US officials played down Mr Shoigu’s comments, however.
“We have seen press reports of the Russian Defense Minister’s comments,” a state department official told The Telegraph, adding that they have “nothing to announce at this time.”
“We speak regularly with Russian officials about ways to strengthen the cessation of hostilities, improve humanitarian access, and bring about the conditions necessary to find a political solution to this conflict,” the official added.
The United States is believed to have offered Russia a military alliance against groups both countries consider terrorists last month.
The proposed deal, laid out in a document leaked to the Washington Post, would see the countries working together to attack Islamic State of Iraq and the Levant (Isil), but also al-Qaeda-aligned Jabhat al-Nusra jihadists, who have been locked in fierce battles with the regime.
The proposals were controversial because the former Cold War foes currently support opposing sides in the conflict, with Russia bombing in support of the Syrian government, and the US arming and training rebels.

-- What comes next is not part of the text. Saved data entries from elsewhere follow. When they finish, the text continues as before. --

DFT results

compound  symmetry  system  functional  remark  result
Cd4Hg3Te7  Cm  Cl substituting for Te (site 1 of 7), 1 in 21  r2SCAN  doubtful: a label or description may not fit the structure that was computed  mean distance from the doped site to its 4 nearest neighbours 3.023 Å
ordered In₀.₅Ga₀.₅As₀.₂₅Sb₀.₇₅  P3m1  tellurium-for-arsenic substitution, 1/4 substitution  r2SCAN  doubtful: the k-mesh, or the interpolation on it, may be too coarse  mean distance from the doped site to its 4 nearest neighbours 2.916 Å
LaYCu₂O₂Te₂  P4mm  iodine-for-tellurium substitution (site 1 of 2), 1/8 substitution  r2SCAN  -  mean distance from the doped site to its 4 nearest neighbours 3.487 Å; change in volume per atom 3.504 %
B₃N₂As  P3m1  tellurium-for-arsenic substitution (site 2 of 2), 1/8 substitution  r2SCAN  -  mean distance from the doped site to its 4 nearest neighbours 2.921 Å; change in volume per atom 15.07 %
InGaAlSb3  P3m1  Si substituting for Al (site 2 of 2), 12.5% Si  r2SCAN  doubtful: the k-mesh, or the interpolation on it, may be too coarse  mean distance from the doped site to its 4 nearest neighbours 2.674 Å
LiEuPSe₄  Ama2  arsenic-for-phosphorus substitution, x_As = 25%  PBEsol  doubtful: the run may have ended in a false, metastable or unconverged electronic or spin state  mean distance from the doped site to its 4 nearest neighbours 2.403 Å
24R-SiC  R3m  Cl substituting for C (site 3 of 8), 12.5% Cl  r2SCAN  doubtful: the result may have an error that comes from the set-up or the analysis  mean distance from the doped site to its 4 nearest neighbours 2.820 Å
ordered AlP₀.₆As₀.₂Sb₀.₂  R3m  oxygen-for-phosphorus substitution (site 2 of 3), 1/12 substitution  r2SCAN  doubtful: the cells may differ in a second way, such as a distortion that only some of them made, so their differences needn't come from the stated change  mean distance from the doped site to its 4 nearest neighbours 2.266 Å
Cu₂CdSnTe₄  I4̄2m  calcium-for-cadmium substitution, 1/4 substitution  HSE06  -  mean distance from the doped site to its 4 nearest neighbours 3.017 Å; change in volume per atom 1.609 %
CdInPS  R3m  gold-for-cadmium substitution, 1/7 substitution  r2SCAN  doubtful: two programs disagree under PBEsol  mean distance from the doped site to its 4 nearest neighbours 2.524 Å
Ga₂Al₅P₄Sb₃  R3m  tin-for-aluminum substitution (site 1 of 5), x_Sn = 5%  r2SCAN  doubtful: the k-mesh, or the interpolation on it, may be too coarse  mean distance from the doped site to its 4 nearest neighbours 2.581 Å
Cd₅ZnS₅Te  Cm  indium-for-cadmium substitution (site 2 of 5), x_In = 6.67%  r2SCAN  doubtful: the k-mesh, or the interpolation on it, may be too coarse  mean distance from the doped site to its 4 nearest neighbours 2.660 Å
chalcopyrite AgGaS2  I-42d  Bi substituting for Ag, 25% Bi  r2SCAN  doubtful: the cells may differ in a second way, such as a distortion that only some of them made, so their differences needn't come from the stated change  mean distance from the doped site to its 4 nearest neighbours 2.927 Å
disilver dimolybdate  P1̄  tungsten-for-molybdenum substitution (4-fold site), 1/8 substitution  HSE06  -  mean distance from the doped site to its 4 nearest neighbours 1.835 Å; change in volume per atom -0.100 %
CdHgSeTe  P1  Cl substituting for Te (site 2 of 3), 1 in 9  r2SCAN  doubtful: the cells may differ in a second way, such as a distortion that only some of them made, so their differences needn't come from the stated change  mean distance from the doped site to its 4 nearest neighbours 2.996 Å
Cu₂CdGeS₂Te₂  Fmm2  oxygen-for-sulfur substitution, 1/8 substitution  r2SCAN  doubtful: the result may have an error that comes from the set-up or the analysis  mean distance from the doped site to its 4 nearest neighbours 2.369 Å
Ga₅Al₂Sb₇  I4̄m2  tin-for-antimony substitution (site 4 of 4), x_Sn = 7.14%  r2SCAN  doubtful: the k-mesh, or the interpolation on it, may be too coarse  mean distance from the doped site to its 4 nearest neighbours 2.645 Å
stannite Cu2ZnGeSe4  I-42m  Si substituting for Se, 1 in 16  r2SCAN  doubtful: the k-mesh, or the interpolation on it, may be too coarse  mean distance from the doped site to its 4 nearest neighbours 2.339 Å
monazite-type lanthanum orthovanadate  -  indium-for-vanadium substitution, 1/4 substitution  HSE06  -  mean distance from the doped site to its 4 nearest neighbours 2.105 Å; change in volume per atom 6.118 %
zinc-blende cadmium(II) selenide  -  scandium-for-cadmium substitution, 1/16 substitution  r2SCAN  doubtful: a missing or small moment may come from starting with too little spin, or none  mean distance from the doped site to its 4 nearest neighbours 2.591 Å
Yb₂FeS₄  I4₁/amd  copper-for-iron substitution, 1/4 substitution  PBEsol  doubtful: the run may have ended in a false, metastable or unconverged electronic or spin state  mean distance from the doped site to its 4 nearest neighbours 2.304 Å; change in volume per atom -0.541 %
AgH₄WNS₄  I4̄  germanium-for-nitrogen substitution, 1/4 substitution  r2SCAN+D3(BJ)  -  mean distance from the doped site to its 4 nearest neighbours 1.516 Å; change in volume per atom 3.793 %
tetragonal silver indium disulfide  -  arsenic-for-silver substitution, 1/8 substitution  r2SCAN  doubtful: a label or description may not fit the structure that was computed  mean distance from the doped site to its 4 nearest neighbours 2.613 Å
Cu₂SnTe₃  Imm2  lead-for-copper substitution, 1/10 substitution  r2SCAN  doubtful: a label or description may not fit the structure that was computed  mean distance from the doped site to its 4 nearest neighbours 3.092 Å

The nascent deal was further strained last month after it emerged Russia bombed a base used by British and US special forces in June.

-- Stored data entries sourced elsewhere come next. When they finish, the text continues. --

Simulation summary

We ran r2SCAN meta-GGA on a Cd_Au center in cubic antiperovskite rubidium auride oxide (sublattice concentration 1/7) and found that its substitutional energy is 1.3 eV.

We ran rev-vdW-DF2 on a Fe_Pt center (next to 3 Ca, 3 In, 1 La and 4 Pt) in CaLaPt4In2 (P-6m2) (sublattice concentration 1/16) (remark: doubtful: it includes the strain energy of another functional's geometry) and found that its substitutional energy is 2.1 eV.

We ran HSE06+D3(BJ) on a Cl_Se center (site 4 of 4) in Pt3TeSSe4 (P3m1) (sublattice concentration 1/16) (remark: doubtful: it relaxed to a cell whose proportions differ from the given one's by over 8%) and found that its substitutional energy is 0.9 eV.

When Co substituting for Pt (site 1 of 3) in Zr3Pt4 (R-3) (1 in 16) is calculated with r2SCAN meta-GGA, the substitutional energy is 1.6 eV.

When a Ba_La center (6-fold site) in La4Ti3O12 (R-3) (sublattice concentration 1/12) is calculated with PET-OMat-S+D3(BJ) (machine-learned potential), the substitutional energy is 3.1 eV.

When a gold atom occupying a tellurium lattice site (site 3 of 3) in monoclinic arsenic telluride (1 of 18 replaced) is calculated with rVV10, the substitutional energy is 0.9 eV.

When a P_S center (next to 2 Hf and 1 V) in Hf2ZrVS8 (P2/m) (sublattice concentration 1/16) is calculated with rVV10, the substitutional energy is 1.8 eV.

When Ni substituting for Co (next to 12 Co) in IrCo7 (Fm-3m) (1 in 28) is calculated with SevenNet-0 (machine-learned potential), the substitutional energy is -0.1 eV.

When a Si_Pd center in δ-Pd2Al3 (P-3m1) (sublattice concentration 1/18) is calculated with PET-OMAD-S (machine-learned potential), the substitutional energy is 2.5 eV.

When an In_Si center (next to 4 C) in Sn2Si3C2Ge3 (I-4m2) (sublattice concentration 1/15) is calculated with r2SCAN meta-GGA, the substitutional energy is -1.2 eV.

We ran r2SCAN meta-GGA on a N_B center in alpha-molybdenum diboride (sublattice concentration 1/16) (remark: doubtful) and found that its substitutional energy is 2.0 eV.

We ran DFT (PBEsol) on an Au_Cu center in CuAl7 (P4/mmm) (sublattice concentration 1/4) and found that its substitutional energy is -0.4 eV.

When Pt substituting for Mo in MoP2 (Cmc21) (1 in 12) is calculated with DFT (PBEsol), the substitutional energy is 2.2 eV.

When Pb substituting for Sb in Sc4CuC2Sb (P-6m2) (1 in 4) is calculated with optB88-vdW (remark: doubtful: it includes the strain energy of another functional's geometry), the substitutional energy is 0.6 eV.

We ran PET-OMat-S (machine-learned potential) on a Sn_Al center in BeLa3AlS7 (P6_3) (sublattice concentration 1/4) and found that its substitutional energy is 2.6 eV.

We ran rVV10 on Si substituting for As in AsNbO4 (P-1) (1 in 6) and found that its substitutional energy is -1.5 eV.

When a Ge_P center (site 2 of 2) in Al7P4As3 (R3) (sublattice concentration 1/12) is calculated with DFT-LDA (remark: doubtful: it includes the strain energy of another functional's geometry), the substitutional energy is 2.3 eV.

When a Fe_V center (next to 3 Ge and 7 Si) in V2Mo2Ge3Si5 (Amm2) (sublattice concentration 1/6) is calculated with r2SCAN meta-GGA, the substitutional energy is 1.5 eV.

When a Ni_Zn center in VZn3Ga3 (R-3m) (sublattice concentration 1/12) is calculated with r2SCAN meta-GGA, the substitutional energy is -0.3 eV.

We ran rMS-RPBEl on a La_Sr center (site 3 of 3) in Sr5Au4Ge (P4/mmm) (sublattice concentration 1/20) (remark: doubtful: it includes the strain energy of another functional's geometry) and found that its substitutional energy is -0.4 eV.

When a Sn_Sb center in Y2Pd6Sb3 (P31m) (sublattice concentration 1/9) is calculated with r2SCAN meta-GGA, the substitutional energy is 0.2 eV.

We ran DFT (PBEsol) on a S_P center in Na2PSe3 (Cmce) (sublattice concentration 1/4) and found that its substitutional energy is 2.0 eV.

We ran DFT (PBEsol) on a Sn_Mg center in MgZrRuRh (P4mm) (sublattice concentration 1/8) and found that its substitutional energy is -1.1 eV.

When a S_Ge center (site 1 of 3) in SiGe (P3m1) (sublattice concentration 1/12) is calculated with DFT-LDA, the substitutional energy is 0.6 eV.

When a Pb_In center in silver indium telluride (AgInTe2) (Pna2_1) (sublattice concentration 1/8) is calculated with AM05 (remark: doubtful: it includes the strain energy of another functional's geometry), the substitutional energy is 0.9 eV.

We ran r2SCAN meta-GGA on a Mg_Pd center in MnP-type palladium monosilicide (Pnma) (sublattice concentration 1/16) and found that its substitutional energy is 1.8 eV.

When an Ir_Co center in CoAlSi (F-43m) (sublattice concentration 1/8) is calculated with HSE06 hybrid DFT, the substitutional energy is -1.4 eV.

We ran HSE06 hybrid DFT on an O_N center in alpha-Zr2N2S (sublattice concentration 1/12) (remark: doubtful: it includes the strain energy of another functional's geometry) and found that its substitutional energy is -2.2 eV.

We ran DFT (PBEsol) on a Sn_Sb center (site 2 of 2) in Ga6P3AsSb2 (P3m1) (sublattice concentration 1/6) and found that its substitutional energy is 0.5 eV.

When a Sb_Sn center (site 1 of 2) in Sn2Ge9Si (P3m1) (sublattice concentration 1/8) is calculated with r2SCAN meta-GGA (remark: doubtful), the substitutional energy is 0.4 eV.

When a Nb_Ta center in TaFeCo4 (F-43m) (sublattice concentration 1/4) is calculated with PET-OMat-S (machine-learned potential), the substitutional energy is 0.2 eV.

When Ga substituting for Zn in Ba3Au2Zn2P4 (P-3m1) (1 in 8) is calculated with WC (remark: doubtful: it includes the strain energy of another functional's geometry), the substitutional energy is 0.1 eV.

Jabhat al-Nusra cut its ties with al-Qaeda and renamed itself Jabhat Fatah al-Sham in late July, in a rebranding effort apparently intended to deflect pressure from Washington and Moscow.
The group is playing a key role in the intensifying battle for Aleppo, the north western city that has been a stronghold of the anti-Assad uprising since war broke out in 2011.
Regime backed troops backed by Russian airstrikes managed to encircle the opposition-held eastern half of the city a month ago, but their siege was shattered by a rebel counter attack a week ago.
Syrian government forces said they repelled a renewed rebel attack southwest of the city on Monday and forced opposition forces to relinquish gains they made the previous day, in the latest of a series of back-and-forth struggles around the city.
The United Nations has warned of a looming humanitarian disaster in the city, where up to two million people are believed to have been left without running water. Up to 300,000 people trapped in rebel-held eastern Aleppo are believed to be running short of food and other essentials.
Peter Maurer, the head of the International Committee of the Red Cross, on Monday called the battle for Aleppo “one of the most devastating urban conflicts in modern times.”
Victory in Aleppo would be a triumph for Mr Assad and deal a potentially knock-out blow to the opposition.
A rebel victory would be the first serious set back suffered by the regime since Russia entered the war in September 2015 and could reinvigorate the opposition cause.
“Aleppo is one of the turning points,” said Fyodor Lukyanov, the head of the council on foreign and defence policy, a think tank close to the Russian foreign policy establishment. “I am sure Russia will do everything it can to guarantee that the dynamics of the war cannot be changed.”